The worst part is the defendant is apparently mentally ill, though there is no analysis of how this may or may not have factored into the judge’s opinion in terms of his competence.

PATRIOT Act Reform Stumbles, Jamming Junk Mail, and More

  • Reform of PATRIOT Act gutted during mark-up
    According to the EFF, one of the author’s of the amendment that would help restore some privacy protections acted to weaken the very same amendment at the last minute. The only rationale offered is that the original text of the amendment would interfere with ongoing investigations.
  • Humorous, anarchistic pamphlet designed for reply mailers
    Cory points out a clever hack of those ubiquitous pre-paid business reply envelopes that come with every junk offer for a credit card or subscription. The social commentary is priceless, suggesting a collapse of corporate culture into a neo-savage utopia. Doesn’t appear to be a print form of the work, though, so more of a gag than something you could actually use.
  • Court invalidates the top patent EFF has been working to bust
    According to Mike Masnick at Techdirt this was not a direct result of the EFF’s patent busting work. Mike also hints at the cold comfort to those trolled with this patent, that they still had to pay fees and endure legal hassle. The win is encouraging, though, but tempered by how long the process ultimately took.
  • Tenth anniversary of OpenSSH celebrated with a new release
    It definitely is a work horse, indispensable to anyone dealing with remote administration of even a single *nix machine. Here’s to ten years more, or however long until someone comes up with something not only better but provably more secure.
  • Still much to be concerned about US-Canada border searchers
    According to The Globe and Mail, it isn’t just the search powers and policies on the US side that are problematic. According to the article, the border patrols mandate extends well into your electronics and with precious little oversight. It also reminds me of a recent Spark story about not just a physical search, but a Google search causing problems.
  • Proving a computer kernel correct
    This is a pretty astonishing accomplishment. Schneier uses to demonstrate the scale of the problem for the operating system kernels you and I use every day. He estimates something on the order of 20,000 man years to accomplish that task.
  • Federal judge upholds first-sale doctrine for software
    The EFF tweeted this link, which details a suit against Autodesk by a user trying to resell his software on eBay. The article mentions another, similar case where the judge there also ruled in favor of the consumer’s right to resell.
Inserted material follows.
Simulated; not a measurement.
{"material": "VSb₂ on 3C-SiC(001)", "family": "contacts to silicon carbide", "design": {"semiconductor": "3C-SiC", "face": "(001)", "contact": "VSb2"}, "name": "VSb₂ on 3C-SiC(001)", "semiconductor": "3C-SiC", "semiconductor_face": "(001)", "contact": "VSb2", "contact_structure": "relaxed from COD 8100157", "contact_space_group": "I4/mcm", "spin": "none, so any magnetic order is left out", "terminating_element": null, "segregated_element": null, "method": "Periodic cells of alternating semiconductor and contact, each with two interfaces and its own orientation of the contact, which takes the strain. The learned potential PET-MAD chose each cell's endings and arrangement. Our DFT code then relaxed all but the semiconductor's middle in r²SCAN (PAW, 480 eV). A barrier joins r²SCAN's Fermi level to the bulk's HSE06 band edges through the electrostatic potential in that middle, with spin–orbit coupling in the valence edge. It and the interface energy are means of the cell's two interfaces. The interface energy is against the bulk semiconductor and the strained contact, whose strain energy is the learned potential's, at the chemical potentials given, which are in the middle of any range that is left free, and against the pure element for any added atoms. That with no reservoir has each cell at the potentials that favour it least, of those that the two crystals allow. A relaxation has settled once its forces are under 0.12 eV/Å and the next step promises under 0.03 eV, or once they are under 0.35 eV/Å and two steps have gained under 0.03 eV.", "check_against_measurements": {"summary": "This method failed its comparison with measurements on such contacts. Against 8 published barriers of cleanly laid or reacted contacts on bare 6H-SiC, it was 0.39 eV off (root mean square), and 0.18 eV too high on average. Seven more, on oxygen-covered 3C-SiC, were 0.71 eV too low. Over all 15, the difference between two contacts was 0.51 eV off, which is worse than the 0.41 eV of predicting none, and had the right sign in only 12 of 23 pairs that differ by 0.2 eV or more. Most compounds, and interface energies, are unchecked. The calculated gaps are 0.11 to 0.14 eV under the measured ones in Hara's thesis (Kyoto University). So these values are this method's, and aren't known to be a real contact's.", "properties": {}}, "notes": ["with one cell, the barrier is that of the arrangement found, and another search could give a different one", "every interface is clean and at 0 K; the search lets the outer 3 to 4 Å of each crystal mix, which for a reactive metal can take up most or all of the contact, as that may be only 11 Å thick", "the search is short and can miss the lowest arrangement, and the barriers have no image lowering or band bending", "the k-mesh is shifted to leave out the zone's centre, so states at a band's very edge aren't sampled; a negative barrier means that the Fermi level lies in the band, and its size is rough", "VASP supplied the band edges' small steps from the k-mesh to the true extrema, and the spin–orbit shift"], "electron_barrier_eV": 0.59, "hole_barrier_eV": 1.63, "hse06_band_gap_eV": 2.22, "interface_energy_J_per_m2": 1.49, "interface_energy_with_no_reservoir_J_per_m2": 1.87, "values_are": "means over the cells", "cells_without_a_result": 0, "barrier_standard_error_eV": 0.27, "barrier_standard_error_is": "from the 0.27 eV by which such a contact's cells usually scatter", "chemical_potentials_against_the_elements_eV": {"Si": -0.36, "C": -0.36, "V": -0.09, "Sb": -0.04}, "cells": [{"contact_face": "(110)", "contact_strains_percent": [4.1, -6.3], "area_angstrom2": 75.8, "formula": "C80Sb40Si88V12", "electron_barrier_eV": 0.59, "hole_barrier_eV": 1.63, "interface_energy_J_per_m2": 1.49, "k_mesh": [4, 4, 1], "largest_force_eV_per_angstrom": 0.116, "relaxation_settled": true, "thickest_mixed_layer_angstrom": 0.0, "contact_atoms": 52, "contact_atoms_over_3.6_angstrom_from_the_semiconductors": 42, "structure_from_the_learned_potential": {"lattice_angstrom": [[-6.157, 6.157, 0.0], [-3.079, -9.236, 0.0], [0.106, -0.078, 42.768]], "species": ["Sb", "Sb", "Sb", "Sb", "Sb", "Sb", "Sb", "Sb", "Sb", "Sb", "Sb", "Sb", "Sb", "Sb", "Si", "Si", "Si", "Si", "Si", "Si", "Si", "Si", "C", "C", "C", "C", "C", "C", "C", "C", "Si", "Si", "Si", "Si", "Si", "Si", "Si", "Si", "C", "C", "C", "C", "C", "C", "C", "C", "Si", "Si", "Si", "Si", "Si", "Si", "Si", "Si", "C", "C", "C", "C", "C", "C", "C", "C", "Si", "Si", "Si", "Si", "Si", "Si", "Si", "Si", "C", "C", "C", "C", "C", "C", "C", "C", "Si", "Si", "Si", "Si", "Si", "Si", "Si", "Si", "C", "C", "C", "C", "C", "C", "C", "C", "Si", "Si", "Si", "Si", "Si", "Si", "Si", "Si", "C", "C", "C", "C", "C", "C", "C", "C", "Si", "Si", "Si", "Si", "Si", "Si", "Si", "Si", "C", "C", "C", "C", "C", "C", "C", "C", "Si", "Si", "Si", "Si", "Si", "Si", "Si", "Si", "C", "C", "C", "C", "C", "C", "C", "C", "Si", "Si", "Si", "Si", "Si", "Si", "Si", "Si", "C", "C", "C", "C", "C", "C", "C", "C", "Si", "Si", "Si", "Si", "Si", "Si", "Si", "Si", "C", "C", "C", "C", "C", "C", "C", "C", "Si", "Si", "Si", "Si", "Si", "Si", "Si", "Si", "Sb", "Sb", "Sb", "Sb", "Sb", "Sb", "Sb", "Sb", "Sb", "Sb", "Sb", "V", "V", "V", "V", "V", "V", "Sb", "Sb", "Sb", "Sb", "Sb", "Sb", "Sb", "Sb", "Sb", "Sb", "Sb", "Sb", "Sb", "Sb", "Sb", "V", "V", "V", "V", "V", "V"], "cartesian_positions_angstrom": [[-8.142, -4.011, -17.376], [-3.013, -5.037, -17.375], [-4.045, 0.092, -17.386], [-5.026, -3.001, -16.033], [-6.132, -6.017, -16.027], [-4.061, -8.181, -16.055], [-2.004, -1.944, -16.051], [-7.163, -0.901, -16.042], [-6.048, 2.101, -16.01], [-5.823, 4.603, -12.318], [-3.393, -1.462, -12.304], [-3.421, 1.564, -12.31], [-2.762, -7.759, -12.306], [-3.072, -4.613, -12.265], [-1.515, -1.529, -10.438], [-1.559, 1.541, -10.44], [-4.884, -4.615, -10.328], [-7.43, 1.542, -10.323], [-7.329, -4.618, -10.299], [-4.991, 1.544, -10.292], [-4.967, -1.529, -10.264], [-7.35, -1.539, -10.265], [-1.538, 0.006, -9.334], [-1.528, -3.043, -9.294], [-4.629, -6.183, -9.296], [-4.616, 3.082, -9.244], [-4.639, -3.08, -9.24], [-7.676, 0.008, -9.235], [-7.649, -3.084, -9.232], [-4.664, 0.012, -9.226], [-9.223, -3.069, -8.208], [-3.078, -3.072, -8.209], [-3.088, -0.004, -8.208], [-3.08, -6.154, -8.207], [-6.155, 3.126, -8.164], [-3.077, 3.037, -8.165], [-6.146, -3.088, -8.104], [-6.167, 0.014, -8.102], [-3.078, -4.613, -7.11], [-3.081, -7.691, -7.109], [-3.076, -1.538, -7.107], [-6.162, 4.649, -7.085], [-3.073, 1.513, -7.085], [-6.15, -4.648, -7.069], [-6.163, 1.574, -7.069], [-6.158, -1.538, -7.044], [-1.544, -1.529, -5.996], [-1.533, 1.534, -5.996], [-4.607, -4.625, -5.99], [-1.549, -4.606, -5.989], [-4.615, 1.542, -5.986], [-4.619, 4.618, -5.986], [-4.607, -1.538, -5.983], [-7.708, -1.538, -5.983], [-4.614, -3.082, -4.903], [-4.616, 0.002, -4.9], [-4.618, 3.08, -4.9], [-7.701, 0.006, -4.903], [-1.543, -3.069, -4.904], [-1.54, 0.002, -4.902], [-4.614, -6.162, -4.904], [-7.699, -3.078, -4.9], [-3.079, -6.157, -3.81], [-3.079, -3.079, -3.81], [-3.079, 0.0, -3.81], [-6.157, -3.079, -3.81], [-6.157, 0.0, -3.81], [-6.157, 3.079, -3.81], [0.0, 0.0, -3.81], [-6.157, -6.157, -3.81], [-3.079, -4.618, -2.721], [-3.079, -1.539, -2.721], [-3.079, 1.539, -2.721], [-6.157, -1.539, -2.721], [-6.157, 1.539, -2.721], [-6.157, 4.618, -2.721], [-3.079, -7.696, -2.721], [-6.157, -4.618, -2.721], [-7.696, -1.539, -1.633], [-1.539, -4.618, -1.633], [-1.539, -1.539, -1.633], [-4.618, -4.618, -1.633], [-4.618, -1.539, -1.633], [-4.618, 1.539, -1.633], [-7.696, -4.618, -1.633], [-1.539, 1.539, -1.633], [-7.696, 0.0, -0.544], [-1.539, -3.079, -0.544], [-1.539, 0.0, -0.544], [-4.618, -3.079, -0.544], [-4.618, 0.0, -0.544], [-4.618, 3.079, -0.544], [-7.696, -3.079, -0.544], [-4.618, -6.157, -0.544], [-6.157, -3.079, 0.544], [-6.157, 0.0, 0.544], [-6.157, 3.079, 0.544], [-3.079, -6.157, 0.544], [-3.079, -3.079, 0.544], [-3.079, 0.0, 0.544], [-6.157, -6.157, 0.544], [0.0, 0.0, 0.544], [-6.157, -1.539, 1.633], [-6.157, 1.539, 1.633], [-6.157, 4.618, 1.633], [-3.079, -4.618, 1.633], [-3.079, -1.539, 1.633], [-3.079, 1.539, 1.633], [-6.157, -4.618, 1.633], [-3.079, -7.696, 1.633], [-4.618, -4.618, 2.721], [-4.618, -1.539, 2.721], [-4.618, 1.539, 2.721], [-7.696, -1.539, 2.721], [-1.539, -4.618, 2.721], [-1.539, -1.539, 2.721], [-1.539, 1.539, 2.721], [-7.696, -4.618, 2.721], [-4.618, -3.079, 3.81], [-4.618, 0.0, 3.81], [-4.618, 3.079, 3.81], [-7.696, 0.0, 3.81], [-1.539, -3.079, 3.81], [-1.539, 0.0, 3.81], [-4.618, -6.157, 3.81], [-7.696, -3.079, 3.81], [-3.079, -6.158, 4.9], [-3.078, -3.081, 4.896], [-3.078, -0.005, 4.899], [-6.157, -3.081, 4.896], [-6.156, -0.003, 4.9], [-6.156, 3.077, 4.896], [-0.001, -0.005, 4.896], [-3.078, 3.08, 4.9], [-6.156, 1.54, 5.989], [-3.08, -7.704, 5.987], [-3.078, 1.537, 5.988], [-6.157, 4.614, 5.989], [-6.15, -1.548, 5.991], [-6.163, -4.614, 5.993], [-3.071, -1.547, 5.993], [-3.084, -4.615, 5.992], [-1.54, -4.609, 7.072], [-7.695, -1.556, 7.07], [-1.539, 1.534, 7.075], [-4.616, 1.54, 7.076], [-4.607, -1.554, 7.081], [-4.626, -4.611, 7.082], [-1.53, -1.548, 7.086], [-4.625, 4.618, 7.084], [-7.695, -0.005, 8.129], [-4.586, -0.009, 8.157], [-4.648, -6.156, 8.159], [-1.51, -0.007, 8.174], [-4.646, 3.081, 8.175], [-1.538, -3.08, 8.194], [-7.695, -3.086, 8.194], [-4.616, -3.082, 8.198], [-3.086, -6.153, 9.194], [-6.147, -0.015, 9.193], [-3.033, -0.005, 9.253], [-3.122, 3.073, 9.255], [-3.073, -3.084, 9.295], [-9.227, -3.072, 9.298], [-6.158, -3.083, 9.295], [-6.164, 3.063, 9.298], [-3.084, -7.656, 10.321], [-3.081, -4.645, 10.326], [-6.151, 1.488, 10.319], [-6.158, -1.522, 10.327], [-3.079, 1.533, 10.332], [-3.044, -1.534, 10.379], [-6.191, -4.632, 10.38], [-6.157, 4.614, 10.422], [-7.692, 1.186, 11.359], [-7.701, -1.196, 11.365], [-4.619, -7.334, 11.385], [-4.615, 1.164, 11.382], [-4.619, -4.892, 11.405], [-4.616, -1.277, 11.404], [-1.536, -1.522, 11.522], [-4.621, 4.587, 11.527], [-4.616, -3.082, 13.329], [-1.471, -3.39, 13.39], [-1.573, 0.32, 13.4], [-4.592, 2.738, 13.406], [-7.771, -2.778, 13.404], [-7.065, -0.98, 17.358], [-3.913, -8.217, 17.378], [-6.025, -6.106, 17.366], [-4.934, -3.088, 17.392], [-1.916, -1.996, 17.364], [-5.973, 2.04, 17.379], [-3.431, -2.564, 19.764], [-2.404, -7.692, 19.766], [-4.454, 2.57, 19.759], [-5.484, -4.613, 19.772], [-1.379, -0.504, 19.76], [-6.513, 0.52, 19.761], [-2.922, -5.133, 18.703], [-8.042, -4.095, 18.702], [-5.991, -2.041, 20.575], [-4.965, -7.174, 20.576], [-0.859, -3.068, 20.573], [-3.95, 0.003, 18.694], [-3.891, -4.143, 22.046], [-2.865, -9.274, 22.045], [-4.919, 0.99, 22.043], [-7.065, -5.077, 22.048], [-2.963, -0.972, 22.042], [-1.934, -6.104, 22.049], [-4.971, -7.175, 23.523], [-0.862, -3.075, 23.518], [-5.995, -2.044, 23.524], [-5.476, -4.608, 24.335], [-1.379, -0.514, 24.325], [-6.505, 0.52, 24.333], [-4.462, 2.571, 24.338], [-3.43, -2.558, 24.335], [-2.41, -7.692, 24.34]]}, "structure_relaxed_in_r2scan": {"lattice_angstrom": [[-6.157, 6.157, 0.0], [-3.079, -9.236, 0.0], [0.104, -0.093, 42.786]], "species": ["Sb", "Sb", "Sb", "Sb", "Sb", "Sb", "Sb", "Sb", "Sb", "Sb", "Sb", "Sb", "Sb", "Sb", "Si", "Si", "Si", "Si", "Si", "Si", "Si", "Si", "C", "C", "C", "C", "C", "C", "C", "C", "Si", "Si", "Si", "Si", "Si", "Si", "Si", "Si", "C", "C", "C", "C", "C", "C", "C", "C", "Si", "Si", "Si", "Si", "Si", "Si", "Si", "Si", "C", "C", "C", "C", "C", "C", "C", "C", "Si", "Si", "Si", "Si", "Si", "Si", "Si", "Si", "C", "C", "C", "C", "C", "C", "C", "C", "Si", "Si", "Si", "Si", "Si", "Si", "Si", "Si", "C", "C", "C", "C", "C", "C", "C", "C", "Si", "Si", "Si", "Si", "Si", "Si", "Si", "Si", "C", "C", "C", "C", "C", "C", "C", "C", "Si", "Si", "Si", "Si", "Si", "Si", "Si", "Si", "C", "C", "C", "C", "C", "C", "C", "C", "Si", "Si", "Si", "Si", "Si", "Si", "Si", "Si", "C", "C", "C", "C", "C", "C", "C", "C", "Si", "Si", "Si", "Si", "Si", "Si", "Si", "Si", "C", "C", "C", "C", "C", "C", "C", "C", "Si", "Si", "Si", "Si", "Si", "Si", "Si", "Si", "C", "C", "C", "C", "C", "C", "C", "C", "Si", "Si", "Si", "Si", "Si", "Si", "Si", "Si", "Sb", "Sb", "Sb", "Sb", "Sb", "Sb", "Sb", "Sb", "Sb", "Sb", "Sb", "V", "V", "V", "V", "V", "V", "Sb", "Sb", "Sb", "Sb", "Sb", "Sb", "Sb", "Sb", "Sb", "Sb", "Sb", "Sb", "Sb", "Sb", "Sb", "V", "V", "V", "V", "V", "V"], "cartesian_positions_angstrom": [[-8.159, -4.0, -17.324], [-3.018, -5.027, -17.333], [-4.029, 0.104, -17.321], [-5.058, -3.029, -16.042], [-6.107, -5.98, -16.049], [-4.056, -8.172, -16.052], [-1.999, -1.92, -16.054], [-7.15, -0.877, -16.045], [-6.079, 2.075, -16.034], [-5.782, 4.623, -12.314], [-3.41, -1.479, -12.278], [-3.45, 1.531, -12.308], [-2.75, -7.76, -12.275], [-3.075, -4.616, -12.271], [-1.521, -1.543, -10.444], [-1.556,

Music Inspired by a Computer Game, Portland Backs Open Data, and More

  • Zork rock anthem
    Thanks, Cory, for sharing this ladleful of awesome sauce. Not only is this a great bit of very listenable nerd core, it works on a whole other level: the lyrics are a walk through of the original Zork text adventure game.
  • Mozilla also objects to Google Chrome Frame plugin
    As The Register explains, VP of Engineering Mike Shaver offers some more considered technical arguments and Mozilla chief lizard wrangler, Mitchell Baker. The issue, in a nutshell, is that the plugin silos security and other data on a site by site basis and can have a net effect of eroding the safety of the browser and definitely will lead to consumer confusion.
  • UK consultation on proposed three strikes rule closes
    The Open Rights Group has a good recap not only of the proceeding but the hard work they are doing to provided well informed, substantiated critique of the proposal.
  • Horrifying details of proposed UK border plan
    Am I missing something? I understand why the scientists are objecting to the methods being proposed as they are flawed, like automated facial recognition and other sorts of fuzzy techniques often are. But what about the very idea, regardless of the means, of conditioning access to the country based on heritage and ancestral origin? This seems like a notion rife for a while different degree and kind of abuse.
  • City of Portland backs open, structured data
    What a coup! As RWW points out, Portland is the latest in an early trend in open up its data and in this instance seems to be banking on the fact that it has a very strong local software industry.